Freedom for the indie artiste
Attend a gig where Azadi Records, an artiste label that promotes lesser-known and socially conscious musicians, will showcase eight names from its roster
It was sometime in early 2017 that Uday Kapur was at a music journalist friend's house in Mumbai, attending a listening session for a new album by the American hip-hop duo, Run the Jewels. Kapur had been mulling the idea of starting an artiste label back then. But the plan he had for it was off-beat. The intent was to focus entirely on artistes from smaller towns and economically impoverished backgrounds, or those making songs in hot-potato genres like protest music.

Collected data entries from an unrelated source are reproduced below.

First-principles data

With LDA, we obtain for Al8Cr4Dy (space group I4/mmm, tetragonal) a shear modulus of elasticity of 88 GPa and a Young's modulus of elasticity of 218 GPa.
With r2SCAN+U, we obtain for CaLaGaTiO6 (space group Pc) a shear modulus of elasticity of 96 GPa and a Young's modulus of elasticity of 247 GPa.
Calculations on hafnium lead carbide MAX phase (0001) with r2SCAN (remark: on the Hf side of (0001), next to Hf) yield a DFT-r2SCAN reaction barrier for H2O dissociation from the adsorbed molecular precursor of 0.21 eV, a r2SCAN dissociative adsorption energy of H2O (adjacent fragments) of -4.50 eV and a H2O dissociation TS energy (r2SCAN) of -0.668 eV.
With r2SCAN, we obtain for Ag2HfO3 (space group C2/m) a crystallographic density Dx of 8.16 g/cm^3 and an E_coh of 5.37 eV per atom.
Calculations on Ca2AsO3N (space group Pnma, orthorhombic) with HSE06 yield a calculated direct band gap of 4.33 eV and a calculated band gap in the presence of spin-orbit coupling of 4.33 eV.
Calculations on Mo4Lu2O15 (space group P21/c, monoclinic) with r2SCAN+U yield a relative volume change on filling with lithium of -3.5 %, a mean lithium intercalation potential of 2.05 V, an energy above competing phases after full Li insertion of 94 meV per atom, a number of Li atoms inserted per formula unit of 2 and a mean binding energy of lithium atoms in the host's interstices of 2.05 eV.
With r2SCAN, we obtain for the (0001) surface of YCuAl2 (space group R-3m) (remark: on (0001), nearest to Cu and Y) a r2SCAN dissociative adsorption energy of CH4 (adjacent fragments) of -0.28 eV.
Calculations on VSe2I2 (021) (space group C2/m, monoclinic) with r2SCAN+rVV10 yield a surface formation energy of 0.19 J/m2.
With r2SCAN+rVV10, we obtain for MnTi4S8 (space group P-3m1) (remark: the magnetic order is undecided) a magnetization M of 0.24 μ_B/atom.
Calculations on AlHf3C (010) (space group Cmcm, orthorhombic) with r2SCAN yield a hydrogen adsorption energy calculated with the r²SCAN functional of -0.661 eV.
With r2SCANh, we obtain for Ga3O7As (space group R3m, rhombohedral) (spin polarization neglected) a mean atomic volume of 11.4 A^3/atom.
With r2SCAN+U, we obtain for Rh15CoNi8O32 (space group Cm, monoclinic) (remark: the magnetic order is undecided) a magnetization M of 0.00 μ_B/atom.
Calculations on Mo2Rb3Cl9 (space group P63/mmc, hexagonal) with r2SCAN+U+rVV10 yield a maximum local magnetic moment of 2.03 Bohr magnetons, a magnetization of 0.00 T and a min(E_non-FM) − EFM of -60 meV per magnetic atom.
With r2SCANh, we obtain for ordered ZnGe0.5Si0.5P2 (space group I-4, tetragonal) a calculated direct band gap of 2.11 eV, a calculated band gap in the presence of spin-orbit coupling of 1.90 eV, a crystallographic density Dx of 3.81 g/cm^3 and an E_compound − E_competing phases of 0 meV per atom.
Calculations on AuBiS2 (space group P21/m, monoclinic) with r2SCAN+rVV10 yield a mean atomic volume of 28.2 A^3/atom.
With r2SCAN, we obtain for ordered ZnTe0.875S0.125 (space group F-43m, cubic) a crystallographic density Dx of 5.49 g/cm^3, an E_compound − E_competing phases of 30 meV per atom and an E_coh of 2.50 eV per atom.
With an optimally tuned hybrid (PBE-based), we obtain for BaSc2Si3O10 (space group P21/m) a short-range HFX fraction αSR (tuned) of 33.2 % and a position variance ⟨r²⟩ − ⟨r⟩² of the tuning Wannier function of 0.93 Å².
With r2SCANh, we obtain for TiCaTeO6 (space group P312, trigonal) a calculated band gap of 4.07 eV.
With r2SCAN+rVV10, we obtain for the (010) surface of CoIn3Al8Sb12 (space group P1) a surface formation energy of 0.79 J/m2.
Calculations on Ga2Fe2Se5 (space group C2/m, monoclinic) with r2SCAN+rVV10 yield an exfoliation energy of 16.7 meV/Å^2 and a non-dispersion part of the exfoliation energy of 2.9 meV/Å^2.
Calculations on Y5Ru2O12 (space group C2/m) with r2SCAN yield a crystallographic density Dx of 5.60 g/cm^3, an E_compound − E_competing phases of -27 meV per atom and an E_coh of 6.55 eV per atom.
Calculations on CdC6H6O6N2·5H2O (space group C2/c, monoclinic) with r2SCAN+rVV10 yield a self-trapped electron level depth of 2.20 eV and an energy gain on self-trapping of an excess electron of 0.98 eV.
With r2SCAN, we obtain for HfAs (010) (space group Cmcm, orthorhombic) (remark: on (010), next to Hf) a DFT-r2SCAN reaction barrier for CO dissociation from the adsorbed molecular precursor of 0.22 eV and a r2SCAN dissociative adsorption energy of CO (adjacent fragments) of -4.60 eV.
With r2SCAN, we obtain for metamunirite (sodium metavanadate) a magnetization M of 0.00 μ_B/atom.
With QSGW, we obtain for SbO5P (space group C2/c, monoclinic) a calculated band gap of 7.39 eV.
With r2SCAN, we obtain for SnAl2La2 (space group P4/mbm, tetragonal) a magnetization M of 0.00 μ_B/atom.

Tienas, an Azadi Records artiste who's part of the showcase. Pic/Aaditya Kumar
So, at the party, the Delhi resident got talking to another friend who he considers to be one of the biggest hip-hop fans in the country. During the course of that conversation, this friend whipped out his laptop and told Kapur that there is a certain musician from Kozhikode in Kerala worth checking out. His name was Sharan Jayan. Kapur heard the tracks. Suitably impressed, he kept Jayan in mind as one of the potential artistes for Azadi Records, the name he had thought of for the label. And sure enough, once he and co-founder Mo Joshi had sorted out all the necessary paperwork for Azadi, Jayan was pleasantly surprised to receive a message on social media, asking him whether he was interested in signing a deal.
That story, in a nutshell, encompasses the ethical backbone of this year-old label. It's not about targeting and mooching off established biggies. It's about bringing lesser-known, but talented, musicians from out of the shadows and giving them the exposure they desperately need. And this weekend, Azadi Records will do just that at a gig where they will showcase eight artistes from their roster to the audience in the city.

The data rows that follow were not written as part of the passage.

{"compound": "YZnIn6", "space_group": "P4/mmm, #123", "method": "OFR2", "density of states within about 0.4 eV of the Fermi level [states/eV per atom]": 0.492}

Within HSE06 + Boltzmann transport with a constant relaxation time, hexagonal Pd2Ge (r2SCAN structure) (remark: the same calculation in r2SCAN missed its lab check on Hall coefficients for a constant mean free path; the mean Hall coefficient's sign depends on the scattering that is assumed) is found to have a low-field ordinary Hall constant at 295 K for a field applied along the a direction (positive if hole-like) of 2.36 ×10⁻¹⁰ m³/C, an ordinary weak-field Hall coefficient at 295 K with the field along the c axis (negative for electron-like carriers) of -6.03 ×10⁻¹⁰ m³/C and an orientation-averaged normal Hall coefficient at 295 K (low field, negative for n-type conduction) of -0.436 ×10⁻¹⁰ m³/C.

Ru2NbAl [Fm-3m] (r2SCAN structure) was studied in LAK + Boltzmann transport with a constant relaxation time (remark: the same calculation in r2SCAN missed its lab check on Hall coefficients for a constant mean free path; its Fermi surface is small, so slight doping could change this greatly; it has a gap, or nearly one, in some functional, so may be no metal), where its low-field Hall coefficient R0 at T = 295 K equals -337 ×10⁻¹⁰ m³/C.

Within HSE06 + Boltzmann transport with a constant relaxation time, HgTl [Pm-3m, cubic] (r2SCAN structure) (remark: the same calculation in r2SCAN missed its lab check on Hall coefficients for a constant mean free path) is found to have a low-field Hall coefficient R0 at T = 295 K of -2.24 ×10⁻¹⁰ m³/C.

Ta2PdSe6 [C2/m, monoclinic] (r2SCAN structure, axes b < c < a) was studied in HSE06 + Boltzmann transport with a constant relaxation time (remark: the same calculation in r2SCAN missed its lab check on Hall coefficients for a constant mean free path; without dispersion, so weakly bound layers or chains may lie too far apart; the mean Hall coefficient's sign depends on the scattering that is assumed; so anisotropic that a polycrystal's value can lie far from the mean; numerically unsure, as it hardly conducts in one direction), where its orientation-averaged normal Hall coefficient at 295 K (low field, negative for n-type conduction) equals -16.5 ×10⁻¹⁰ m³/C.

Sr2Bi3 [Pnna] (r2SCAN structure, axes c < b < a) was studied in r²SCAN + Boltzmann transport with a constant mean free path (remark: this method missed its lab check; without dispersion, so weakly bound layers or chains may lie too far apart; so anisotropic that a polycrystal's value can lie far from the mean), where its low-field ordinary Hall constant at 295 K for a field applied along the a direction (positive if hole-like) equals 1.65 ×10⁻¹⁰ m³/C, its low-field Hall coefficient R0 for H ∥ b at T = 295 K equals -11.6 ×10⁻¹⁰ m³/C, its ordinary weak-field Hall coefficient at 295 K with the field along the c axis (negative for electron-like carriers) equals -9.97 ×10⁻¹⁰ m³/C and its orientation-averaged normal Hall coefficient at 295 K (low field, negative for n-type conduction) equals -6.64 ×10⁻¹⁰ m³/C.

Within r²SCAN + Boltzmann transport with a constant relaxation time, IrIn3 [P42/mnm, tetragonal] (r2SCAN structure) (remark: this method missed its lab check on Hall coefficients for a constant mean free path; the mean Hall coefficient's sign depends on the scattering that is assumed) is found to have a low-field ordinary Hall constant at 295 K for a field applied along the a direction (positive if hole-like) of -1.03 ×10⁻¹⁰ m³/C, an ordinary weak-field Hall coefficient at 295 K with the field along the c axis (negative for electron-like carriers) of -23.1 ×10⁻¹⁰ m³/C and an orientation-averaged normal Hall coefficient at 295 K (low field, negative for n-type conduction) of -8.39 ×10⁻¹⁰ m³/C.

SrPdTl2 [Cmcm, orthorhombic] (r2SCAN structure, axes a < c < b) was studied in r²SCAN + SOC + Boltzmann transport with a constant mean free path (remark: the same calculation in r2SCAN missed its lab check; a component's sign depends on the scattering that is assumed), where its low-field ordinary Hall constant at 295 K for a field applied along the a direction (positive if hole-like) equals -5.52 ×10⁻¹⁰ m³/C, its low-field Hall coefficient R0 for H ∥ b at T = 295 K equals 1.45 ×10⁻¹⁰ m³/C, its ordinary weak-field Hall coefficient at 295 K with the field along the c axis (negative for electron-like carriers) equals -1.92 ×10⁻¹⁰ m³/C and its orientation-averaged normal Hall coefficient at 295 K (low field, negative for n-type conduction) equals -2.00 ×10⁻¹⁰ m³/C.

Within r²SCAN + Boltzmann transport with electron-phonon scattering, Nb [Im-3m] (remark: this method missed its lab check on Hall coefficients for a constant mean free path; the phonons aren't converged) is found to have a low-field Hall coefficient R0 at T = 295 K of 0.823 ×10⁻¹⁰ m³/C and a μ_Hall (T = 295 K, e-ph scattering only) of 4.2 cm²/(V s).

Some of the musicians at this gig, though, are from Mumbai and Delhi, with the biggest name in the line-up being rapper Prabh Deep. Be that as it may, none of them are shy about addressing social issues through their music. "I had noticed that there was a trend in the [indie] scene against speaking out on issues. A majority of the artistes I interacted with would express opinions in private. But when it came to their music, it was way more commercial in nature. It's almost as if they practised self-censorship. Maybe it was due to a fear of losing out on brand projects, because that's the financial model on which things function these days," Kapur tells us, adding, "The other thing was that I felt that the focus had shifted away from making music in a way that can be timeless. It was more a case of, 'This is what's popular, so let's copy it.' That's what happened with Nucleya as well. He did something new. And then 100 people spent the next five or six years just copying him and basking in his glory."
The 26-year-old continues, "I also felt that musicians from non-metropolitan cities were being ignored. I think it boils down to a case of laziness. It's not easy to go and find new artistes from places you might not have heard of. If there is a kid sitting in Ranchi and making music, who is going to find him and make sure he makes it big? That's the sort of effort that Mo and I wanted to take right from the beginning."

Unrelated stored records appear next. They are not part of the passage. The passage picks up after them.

Cl on S's site beside Cl on S's site in the same plane in free-standing monolayer 2H-WS2 by HSE06 (remark: a lower bound, as the guest's own compounds aren't counted; not checked against measurements) => formation energy in charge state 0, W-rich conditions, with Cl in equilibrium with Cl$_2$ gas 0.61 eV, formation energy in charge state 0, S-rich conditions, with Cl in equilibrium with Cl$_2$ gas 3.35 eV
In on N's site in free-standing monolayer h-BN by rev-vdW-DF2 (remark: a lower bound, as the guest's own compounds aren't counted; not checked against measurements) => formation enthalpy of the neutral defect in the B-rich limit, with the In chemical potential set by solid In 5.71 eV, formation enthalpy of the neutral defect in the N-rich limit, with the In chemical potential set by solid In 8.26 eV
Re on Mo's site beside an adatom of H in free-standing monolayer 2H-MoTe2 by HSE06 (remark: the same atoms are lower as another defect; a hybrid suits the metal reservoir poorly; a lower bound, as the guest's own compounds aren't counted; not checked against measurements) => formation energy in the neutral charge state (Mo-rich limit, μ_Re from hcp Re, μ_H from H$_2$ gas) 2.68 eV, formation energy in the neutral charge state (Te-rich limit, μ_Re from hcp Re, μ_H from H$_2$ gas) 1.68 eV
NH2 on Se's site in free-standing monolayer 2H-MoSe2 by HSE06 (remark: not checked against measurements) => formation energy when neutral (from N2 gas, H2 gas and solid Se) 1.34 eV
interstitial B inside the layer in free-standing monolayer 2H-MoS2 by r2SCAN+rVV10 (remark: the same atoms are lower as another defect; not checked against measurements) => formation enthalpy of the neutral defect relative to α-B 3.63 eV
Zr-substitutional Mn in freestanding ML 1T-ZrSe$_2$ by r2SCAN+rVV10 (remark: a lower bound, as the guest's own compounds aren't counted; not checked against measurements) => E^f[D^0] at the Zr-rich limit, with α-Mn as the Mn reservoir 3.11 eV, E^f[D^0] at the Se-rich limit, with α-Mn as the Mn reservoir -1.38 eV
Se-substitutional I in freestanding ML 1T-PtSe$_2$ by rev-vdW-DF2 (remark: a lower bound, as the guest's own compounds aren't counted; not checked against measurements) => formation enthalpy of the neutral defect in the Pt-rich limit, with the I chemical potential set by solid I 0.61 eV, formation enthalpy of the neutral defect in the Se-rich limit, with the I chemical potential set by solid I 1.05 eV
substitutional O$_2$ on the Se site in a freestanding 2H-WSe$_2$ monolayer by r2SCAN+rVV10 (remark: not checked against measurements) => defect formation energy in the neutral charge state, with chemical potentials set by O$_2$ gas and solid Se -2.18 eV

But commendable as the endeavour might be, it still hasn't translated into steady financial yields. "We put 20 per cent of what we make from gigs and a few branded projects back into the label. The rest of the funds come from Mo's own money," Kapur confesses. Nonetheless, there are other on-the-ground results that are equally important. One of these has been to raise a legitimate question about the incestuous, you-scratch-my-back-I-scratch-yours tendency prevalent in the indie circuit. How else, if not for Azadi, would an act like Triangles have made it to a gig at a major venue in a city like Mumbai? For all you know, the musician might still have been sitting in Kozhikode, scoring maybe for Malayali and Tamil films. But thankfully, Jayan, who uses that moniker for his stage acts, received that social media message from Kapur once the time was right. And today, the prospect of him releasing his first EP in a couple of months is far from a distant dream.
ON: July 6, 9 pm
AT: The Habitat, Hotel Unicontinental, Khar West.